She also urged engaging actively, asking questions to explore how they could work together to unlock the potential of green finance in Eswatini and beyond, making the seminar a catalyst for meaningful change.
“Today marks an important moment in our journey towards building a more sustainable and inclusive economy. This is why we have proudly invested in the Nedbank Green Zone, a space dedicated to showcasing innovative, climate-smart solutions, which highlights our support for green entrepreneurship, and small and medium enterprises (SMEs) committed to sustainability. We are also deeply aligned with the United Nations Sustainable Development Goals (SDGs), particularly, SDG 7, 9 and 13 that speak to affordable and clean energy, industry, innovation and infrastructure, and climate action,” she said.
The programme included a panel discussion led by industry experts from across the sustainability sector, who delved into the evolving sustainability narrative and its implications for business, finance and policy.
Nedbank Group Lead on Sustainability Mokgadi Maloba shared insights into the sustainable solutions that the green bank was implementing across all the countries where they operate.
Her address highlighted how financial institutions could be powerful enablers of climate resilience, innovation, and inclusive growth.
Maloba noted that they also had programmes for youth entrepreneurship support where they empowered youth with skills and funding for solar self-generation capabilities.

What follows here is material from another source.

Neural-network predictions (not first-principles results):

* monoclinic FrSr2Mg2F9 in No. 5: ML-r2SCAN+U hole effective mass m_p* 11.4 m_0
* tetragonal BaCdW2O8 in No. 82: ML-r2SCAN+rVV10 predicted energy gap 4.28 eV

“In South Africa, our green economy strategy has four foundation pillars, the strategy focuses on agriculture, water, energy and waste to promote a circular green economy. We focus on rural communities with initiatives largest in the rural and semi-urban areas with high poverty, unemployment for maximum impact,” she said.
Head of Treasury Bongani Mabuza, who directed the day’s proceedings, noted that the bank was aggressive in their sustainability loans and advances as they had 20 towards sustainable finance for water, renewable energy, agriculture and more.

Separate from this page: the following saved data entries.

orthorhombic TaSbO₄ (space group Pnna, No. 52) by ML-r2SCAN+rVV10 => hole effective mass m_h* 3.12 m0
orthorhombic In₂TaWCo₄ (space group Pmm2, No. 25) by ML-r2SCAN meta-GGA => predicted electronic band gap 0.00 eV
rhombohedral CdSnF₆ (space group R3̄, No. 148), Ge substituting for Sn (Ge_Sn), defect formation energy minimized over growth conditions by ML-r2SCAN with HSE06 band edges (remark: further charges may be stable) => energy of defect formation with the Fermi level at the gap centre -0.10 eV
orthorhombic ordered InAs₀.₂P₀.₈ (space group Cmc2₁, No. 36), (110) facet by ML-r2SCAN+rVV10 => γ_surf 0.76 J m-2
monoclinic LuVW₂O₁₀ (space group P2/c, No. 13), O vacancy (Vac_O) by ML-HSE06 hybrid DFT (remark: further charges may be stable) => (0/-) CTL above the VBM 4.15 eV
cubic Hf₁₂As₄S₁₃ (space group I4̄3m, No. 217), (110) facet by an ML model of the study of adsorption in HSE06+D4 (starting from r2SCAN's structures) => CO adsorption energy (HSE06+D4) -1.81 eV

Meanwhile, Eswatini Electricity Company (EEC) General Manager Research and Development Mphumuzi Maziya presented on the embedded generator (EG) system, which he described as a generating unit embedded within the distribution network located on the customer side of the meter.

He said EG challenges from the utility perspective included safety risks, fire hazards, complex grid management and power quality concerns.

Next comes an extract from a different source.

ML-DFT-r2SCAN predicts that PuC (plutonium monocarbide) [Fm-3m] has an αV/3 at 300 K of 9.0 ppm/°C. ML-DFT-r2SCAN gives Al24GaSn7 [P21/c] an αV/3 at 300 K of 17.6 ppm/°C. ML-DFT-r2SCAN predicts that Ca8Al5ZnGaIr8 [Cmmm] has an αV/3 at 300 K of 10.7 ppm/°C. ML-r2SCAN, quasi-harmonic to first order predicts that La2Th2O7 [Fd-3m] has a r²SCAN orientation-averaged coefficient of linear thermal expansion at 300 K of 9.2 ppm/°C. ML-r2SCAN+rVV10 predicts that CsInGa4Sb6 [Pnnm] has an αV/3 at 300 K of 10.8 ppm/°C. ML-r2SCAN, quasi-harmonic to first order gives Y3MnZn [Pmm2] a r²SCAN orientation-averaged coefficient of linear thermal expansion at 300 K of 12.3 ppm/°C. ML-r2SCAN, quasi-harmonic to first order predicts that Cu2GeO4 [Fd-3m] has a r²SCAN orientation-averaged coefficient of linear thermal expansion at 300 K of 7.4 ppm/°C. ML-r2SCAN, quasi-harmonic to first order predicts that ScCo3N4 [Cm] has a r²SCAN orientation-averaged coefficient of linear thermal expansion at 300 K of 4.5 ppm/°C.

“Other challenges are poor load factor and associated capacity costs, poor power factor as solar PV without capacitators draws reactive power from the grid, localised overvoltage for oversized systems which may damage equipment at facility as well as those connected to it. May I urge that you consult with EEC first before constructing the power plant to avoid non-complying installation, a single customer on a transformer needs 75% utility installed capacity and 25% when customers share. There are also three steps taken to register embedded generator for approval and forms could be downloaded from www.eec.co.sz/electricity/production/eg/,” he said.